§ **What the task requires**
Filter the listing below down to the lines containing the word "atomic".

§ **Supplied entries**

First-principles data

HSE06@PBE run on PbSnF4 [C222_1, no. 20], ε_biax = -2% in the (010) plane finished: computed lowest direct bandgap = 4.057 eV; vs experimental value: unstrained PbSnF4 (fluorite, Fm-3m): band gap = 3.5 eV (quenched to room temperature)
PBE run on Hf3S5Te, freestanding sheet, in-plane εxx = εyy = +6% finished: lowest zone-center optical phonon frequency (negative if imaginary) = 51.00 cm-1
MACE-MPA-0 (machine-learned potential) run on Hf2CrCN2 [I4/mmm] (remark: not the ground state) finished: ΔHf = -1.20 eV per atom
PBEsol run on Fe2CoPd3Ni2 [Amm2] finished: N(E) within ~0.2 eV of EF = 0.695 states/eV per atom, spin polarization near EF = -57.92 %, maximum local spin moment = 2.982 Bohr magnetons
PBEsol run on CrTa [Cmmm, no. 65], using the GaTa cell parameters finished: N(E) within ~0.2 eV of EF = 1.099 states/eV per atom, mean Fermi velocity ⟨vF⟩ = 4.096 10⁵ m/s, maximum local spin moment = 0.000 Bohr magnetons
MACE-MPA-0+D3(BJ) (machine-learned potential) run on SnS2 [Fd-3m, no. 227] finished: atomic volume = 22.7 A^3/atom
PBE run on BaMnSb2 [I4/mmm] (remark: not the ground state) finished: atomic volume = 30.9 A^3/atom; vs experimental value: volume = 31.22 Å³/atom (diffraction)
HSE06@PBE run on In2AlSb3 [P3m1] finished: computed band gap = 0.73 eV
When Sr2SeO in P4/mmm is calculated with PET-OMAD-S (machine-learned potential) (remark: doubtful: the cell and its end members may not have kept one structure), the energy of mixing from SrO and SrSe in the Fm-3m structure is 358.3 meV/atom.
Simulation summary

Within HSE06, a (110) slab of half-Heusler HfPtPb (6.8 Å thick film) is found to have a calculated band gap E$_{g}$ of 0.00 eV. A (11-20) slab of LaScNi$_{2}$Si$_{2}$ in No. 164 (4.1 Å thick film) was studied in HSE06, where its calculated band gap E$_{g}$ equals 0.00 eV. Within LDA, Nb2Cu in I4/mcm is found to have a calculated band gap E$_{g}$ of 0.00 eV. Within HSE06+D3, TeSe$_{2}$ in No. 12 (remark: doubtful: it relaxed to a cell whose proportions differ from the given one's by over 8%) is found to have a calculated band gap E$_{g}$ of 1.07 eV. Within WC, YFeCrSi$_{2}$ in No. 119 is found to have a calculated band gap E$_{g}$ of 0.00 eV. A (001) slab of CaLaSe$_{2}$ in No. 141 (17.8 Å thick film) was studied in LDA, where its calculated band gap E$_{g}$ equals 0.00 eV. A (100) slab of Zr$_{2}$ZnN in No. 63 (8.1 Å thick film) was studied in r2SCAN+SOC, where its calculated band gap E$_{g}$ equals 0.00 eV. Within OFR2, Ru$_{2}$Al$_{3}$ in No. 139 is found to have a calculated band gap E$_{g}$ of 0.00 eV. Within rVV10, a sheet of Hf2Zr3Se10 in C2/m (1 layer) is found to have a calculated band gap E$_{g}$ of 0.52 eV. Within r2SCAN+rVV10, Ba$_{3}$CrN$_{3}$ in No. 176 is found to have a calculated band gap E$_{g}$ of 0.00 eV. A (001) slab of SrH$_{4}$N$_{2}$ in No. 141 (5.5 Å thick film) was studied in optPBE-vdW, where its calculated band gap E$_{g}$ equals 1.84 eV. A (110) slab of TiMnRhGe in No. 216 (8.4 Å thick film) was studied in PBEsol, where its calculated band gap E$_{g}$ equals 0.00 eV.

§ **Result of the task**
MACE-MPA-0+D3(BJ) (machine-learned potential) run on SnS2 [Fd-3m, no. 227] finished: atomic volume = 22.7 A^3/atom
PBE run on BaMnSb2 [I4/mmm] (remark: not the ground state) finished: atomic volume = 30.9 A^3/atom; vs experimental value: volume = 31.22 Å³/atom (diffraction)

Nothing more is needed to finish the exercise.